Deggans: Let me psychoanalyze you. “Seinfeld” is closer to who you are.

Condran: It’s true, but I just believe “Seinfeld” was a better-written show.

Deggans: It’s easier to say that “Friends” is less innovative. It was so popular and it was so earnest. “Friends” was the ultimate ’90s sitcom.

Condran: But “Seinfeld” had better ratings when they ran concurrently.

Deggans: I don’t know about that.

Condran: I checked. It was almost always “Seinfeld” or “ER” for the top spot from 1994-1998.

Deggans: “Friends” grew in popularity after it aired. It’s relatable.

Condran: A lot of 20-somethings love “Friends.” They live that life in New York. My daughter is living that life in New York. At 23, she lives in the city with her two best friends, who are her family. But my daughter’s apartment is like a shoebox. My biggest issue is the “Friends” characters’ luxurious New York apartments. Part of why I love Whit Stillman’s films, “Metropolitan” and “Last Days of Disco,” which were shot during the ’90s, is that even the wealthy characters reside in tiny railroad apartments in the city.

Deggans: But the “Seinfeld” characters live in apartments they couldn’t afford. How could Jerry afford to live in his apartment as a comedian?

Condran: Jerry was often working and he portrayed a midrange comic, who appeared on “The Tonight Show.” Comics make more than you think and Jerry had a development deal. I can see how he affords his apartment. Elaine worked. When George lost his job, he moved back with his parents. Kramer was a shady character. Who knows how he made his money?

Deggans: It’s different than “Friends,” which is an optimistic, aspirational show.

Condran: I understand. After “Friends” became popular, it was imperative to have a nice, spacious apartment. When I interviewed Louis CK a month before his “Lucky Louis” show debuted on HBO, I asked him about his spare set. I told him it reminded me of “The Honeymooners” set. Louis said he was inspired by “The Honeymooners.” I told him that would be an issue. I watched the pilot screener with some friends and 4 out of the 5 hated the set. They said they were distracted by it. I dubbed it “The Friends Effect.” We’ve become used to the aspirational setting. You can’t have a backdrop like “Taxi,” or “Sanford and Son” anymore.

Deggans: I believe “Friends” and “Seinfeld” are equally good at what they did.

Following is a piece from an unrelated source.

LDA predicts that CsAuMnTe2 in Cmme (spins up-up-down) has a largest on-site spin moment of 4.290 Bohr magnetons and a relative total energy (ferromagnetic start = 0) of -236.7 meV per Mn atom. r²SCAN gives Ti$_{4}$Ru$_{2}$Fe$_{4}$Ir$_{2}$Zn$_{3}$Ga in Fmm2 (at 4 gigapascals) a unit-cell edge length a of 8.425 Å, a b-axis length of 8.417 Å, a unit-cell parameter c of 11.95 Å, a crystallographic density D$_{x}$ of 9.932 g/cc, a mean NN distance of 2.548 Å and a shortest bond length from Fe to its first coordination sphere of 2.509 Å. r²SCAN predicts that TiNiPb in F-43m (at the lattice parameters of TiPtPb) has a largest on-site spin moment of 0.000 Bohr magnetons, a VRH Poisson's ratio of 0.225, a polycrystalline longitudinal elastic wave velocity v$_{l}$ of 3.663 km/s, an aggregate shear-wave velocity V$_{S}$ of 2.182 km/s and a Debye temperature from elastic constants of 261.4 K. Experimentally, unstrained Ti2GaC (MAX phase, P63/mmc) has a = 3.07, c = 13.52 Å. r²SCAN gives Ti$_{2}$GaC MAX phase in P6$_{3}$/mmc (uniaxial strain ε = +1.2% along [0001]) a unit-cell edge length a of 3.065 Å, a unit-cell parameter c of 13.52 Å, a crystallographic density D$_{x}$ of 5.357 g/cc, a mean NN distance of 2.295 Å, a shortest bond length from Ga to its first coordination sphere of 2.847 Å and a distance from gallium to the furthest atom in its first coordination sphere of 3.065 Å. r²SCAN gives a two-dimensional (2D) nanosheet of Bi$_{2}$O$_{2}$ClBr (biaxial strain ε$_{∥}$ = -1%) a calculated E$_{g}$ of 3.0 eV. LDA gives TiV$_{2}$NbO$_{8}$ in P2/m (at 5 gigapascals) a net magnetic moment μ of 0.2 μ_B/atom. r2SCAN+rVV10 predicts that Fe6CSi2 in P-62m (spins ferromagnetic) has a D(E) averaged from about 0.2 eV below to about 0.2 eV above E$_{F}$ of 0.372 states/eV per atom, a spin polarisation of the electronic states near the Fermi level of -61.51 % and a largest on-site spin moment of 2.399 Bohr magnetons. TM predicts that TiNbSn$_{2}$As$_{2}$ in P4mm (remark: doubtful: the cell isn't fully relaxed) has a D(E) averaged from about 0.2 eV below to about 0.2 eV above E$_{F}$ of 0.330 states/eV per atom.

Condran: I won’t argue that, but I give “Seinfeld” the edge for humor, edginess and how the series added words to the lexicon. Shrinkage, man-hands and pop-in elicit laughter or at least an amused acknowledgment.

Deggans: “Seinfeld” is a show that’s difficult to copy.

Condran: But some shows have tried. Do you remember that short-lived ABC “It’s Like, You Know,’ which tried to be a West Coast “Seinfeld?”

Deggans: Was that the show with Ryan Reynolds?

Condran: No. Jennifer Gray starred. It wasn’t very good. One more “Seinfeld” note. The show is known for being about nothing, but it’s really about everything. It’s about all of the annoying aspects of life.

Deggans: It’s true. Larry David once said the show is … not about sentimentality or being role models. So you have shows where Jerry has to deal with a woman walking around the apartment with no clothes on. That couldn’t last because Jerry is much too rigid. Jerry couldn’t make allowances for other people. He and Larry David admit that they’re so messed up, but they made comedy out of it.

Condran: The bottom line is that both “Friends” and “Seinfeld” remain popular today. Both have audiences and even with their similarities, they’re like apples and oranges in many ways and both can be enjoyed via streaming services.